The other reason for doing partial purges on individual publishing
resources going offline, rather than waiting for all resources to go
offline is for increased predictability. If a user has e.g. a mobile
client, which is going on and offline as the signal comes and goes, the
purging of items will appear to be fairly random to the user publishing
from another client. If the purge is tied only to the publishing
resource, the user can be certain that when that resource goes offline,
the items it published will be purged.
Let me start by saying that of course you could use the protocol like
this if you wanted. Unfortunately, you are not really describing the
use case, but your idea of a solution for it. This makes it hard for
me to assess whether or not this is a good approach.

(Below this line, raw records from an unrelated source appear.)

First-principles data

Calculations on the gas-phase dissociative ionization e⁻ + P(iPr)Cl2 → P(iPr)Cl⁺ + Cl + 2 e⁻ with ωB97M-V//ωB97X-D3(BJ) (remark: not checked against measurements) yield a thermodynamic threshold energy at 0 K of 11.31 eV.

With B2GP-PLYP-D3(BJ)//ωB97X-D3(BJ), we obtain for the gas-phase DI channel e⁻ + TiCl₂(NH₂)₂ → 2e⁻ + TiCl(NH₂)₂⁺ + Cl (remark: not checked against measurements) a thermodynamic threshold energy at 0 K of 11.44 eV.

LuIrCu (Imma, #74) by r2SCAN -> shear modulus 61 GPa, Young's modulus 163 GPa
La4RhAu3 (Pmm2, #25) by r2SCAN -> shear modulus 17 GPa, Young's modulus 48 GPa
Cu2CdO3 (Pmmn, #59) by r2SCAN -> shear modulus 32 GPa, Young's modulus 85 GPa
Dy2SnSe (I41/amd) by r2SCAN -> shear modulus 42 GPa, Young's modulus 104 GPa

Simulation summary

[HISS] vacant O site near the boundary between non-crystalline Al2O3 and non-crystalline In3GaZn2O8, mixed Ga/In/Zn coordination (1/2/1), 3.9 Å inside a-In3GaZn2O8 from interface 1 (remark: one site in one model; one charge is only metastable; the glass itself may hold the carrier; the defect moves or rebonds away from this site; not converged with the cell's size; a lower structure may be missing; the same calculation in HSE06 missed its lab check): transition level above valence band of amorphous In3GaZn2O8 (+2/0) = 3.33 eV
[HISS] O_i point defect near the interface of a-HfO2 on a-In3GaZn2O8, a-HfO2 side, 2.8 Å from interface 1, nearest neighbors 3 Hf and 1 O (q = +2), 3 Hf (q = -2) (remark: one site in one model; the glass itself may hold the carrier; the defect moves or rebonds away from this site; the same calculation in HSE06 missed its lab check): transition level above valence band of amorphous In3GaZn2O8 (+2/0) = 0.10 eV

Simulation summary

With PBEsol, we obtain for V (space group Im-3m) (+1.5% uniaxial strain along [111]) a volume of 13.0 Å³/atom. Experimentally, unstrained V (Im-3m) has a volume of 13.73 Å³/atom (diffraction).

First-principles data

Q: What does OFR2 give for cubic Mn2FeSi (manganese iron silicide) [F-43m, No. 216] (remark: not the ground state; doubtful)?
A: The average volume per atom is 11 Å3/atom.

Task: estimate the r2SCAN meta-GGA result for cubic Cs3TeO4F [P-43m, No. 215].
Answer: average volume per atom 26 Å3/atom

Q: What does r2SCAN meta-GGA give for rhombohedral TiV5C3 (titanium vanadium carbide) [R3, No. 146]?
A: The average volume per atom is 11 Å3/atom.

Q: What does MACE-MPA-0 (machine-learned potential) give for tetragonal ScIn4N5 (scandium indium nitride) [I-4m2, No. 119]?
A: The average volume per atom is 16 Å3/atom.

Q: What does DFT (PBEsol) give for MgHf2Sn [P4/mmm]?
A: The average volume per atom is 21 Å3/atom.

Task: estimate the B3LYP result for tetragonal NaMnSb (sodium manganese antimonide) [P4/nmm, No. 129] (-1.5% uniaxial strain parallel to [100]).
Answer: average volume per atom 28 Å3/atom

Q: What does DFT (PBEsol) give for rhombohedral K3AuC4N4 [R3c, No. 161]?
A: The average volume per atom is 20 Å3/atom.

Task: estimate the DFT-LDA result for rhombohedral KSr2O6I [R-3, No. 148].
Answer: average volume per atom 15 Å3/atom

Task: estimate the HSE06 hybrid DFT result for monoclinic Cs4Pt2S2TeSe [Cm, No. 8].
Answer: average volume per atom 33 Å3/atom

Q: What does DFT (PBEsol) give for hexagonal intermetallic BaAu3Ag2 [P6/mmm, No. 191]?
A: The average volume per atom is 21 Å3/atom.

Task: estimate the OFR2 result for tetragonal intermetallic CoNi4Al5 [P4/mmm, No. 123].
Answer: average volume per atom 12 Å3/atom

Task: estimate the DFT (PBEsol) result for hexagonal intermetallic Mo2Co3Cu [P-6m2, No. 187] (remark: doubtful).
Answer: average volume per atom 12 Å3/atom

Q: What does r2SCAN+D3(BJ)-ATM give for trigonal CsLiZnF6 (cesium lithium zinc fluoride) [P312, No. 149]?
A: The average volume per atom is 16 Å3/atom.

Q: What does r2SCAN+D3(BJ) give for CH5NO2 [Pc] (at 3 GPa)?
A: The average volume per atom is 7 Å3/atom.

Task: estimate the PET-MAD-S 1.6 (machine-learned potential) result for monoclinic SnSSe [Cc, No. 9].
Answer: average volume per atom 30 Å3/atom

Q: What does PET-MAD-S 1.6 (machine-learned potential) give for Al5As3Sb2 [Imm2] (+3% biaxial strain in the (001) plane)?
A: The average volume per atom is 26 Å3/atom.

Task: estimate the PET-OMat-S (machine-learned potential) result for tetragonal intermetallic VCrRu2 [P4/mmm, No. 123].
Answer: average volume per atom 13 Å3/atom

Q: What does r2SCAN+SOC give for tetragonal BeCu2SnTe4 (beryllium copper tin telluride) [I-42m, No. 121]?
A: The average volume per atom is 27 Å3/atom.

Task: estimate the SevenNet-l3i5 (machine-learned potential) result for perovskite bismuth indate [Pna21, No. 33] (-1.2% equibiaxial strain in (001)).
Answer: average volume per atom 14 Å3/atom
In experiments on unstrained BiInO3 (Pna21), the volume is 13.99 Å³/atom (diffraction).

Task: estimate the DFT-LDA result for Ag2CuGaF6 [C2/m].
Answer: average volume per atom 12 Å3/atom

Task: estimate the r2SCAN meta-GGA result for orthorhombic MgCdZn2O4 (magnesium cadmium zinc oxide) [Amm2, No. 38].
Answer: average volume per atom 13 Å3/atom

Task: estimate the DFT-LDA result for Mg5ZnTe3Se3 [R3].
Answer: average volume per atom 29 Å3/atom

Q: What does PET-OMAD-S (machine-learned potential) give for rhombohedral intermetallic TaNbCuAl3 [R3m, No. 160]?
A: The average volume per atom is 15 Å3/atom.

Task: estimate the rVV10 result for monoclinic zirconium trisulfide [P21/m, No. 11] (+3% uniaxial strain parallel to [010]).
Answer: average volume per atom 22 Å3/atom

With all the issues you describe it does sound complex and reasonably
far removed from the Observer pattern we started out from. It might
very well be that the publish-subscribe protocol is not the best
approach for your problem.
I am curious about what you are working on, so if you could zoom out a
little that'd be helpful.
I'm limited in how much specifics I can go in to (operating in a start
up, keeping what we're doing secret for a few months more), but I'll try
and explain as best I can.
A user has multiple resources logged on. Resource may participate in a
"session", and when they do so, they publish the information so that
each resource becomes aware of all the others are doing. When the
resource stops participating, it needs to inform all the other resources
that it has stopped doing so. In a case of a resource going offline
unexpectedly, it will not have the chance to send a message saying that
it has stopped participating, so there needs to be some way of
invalidating the information about its participation.
A couple of other constraints: resources logging on later need to be
able to retrieve information on what previously logged-on resources are
doing, and the information on how they are participating needs to be
kept private (only available to that user).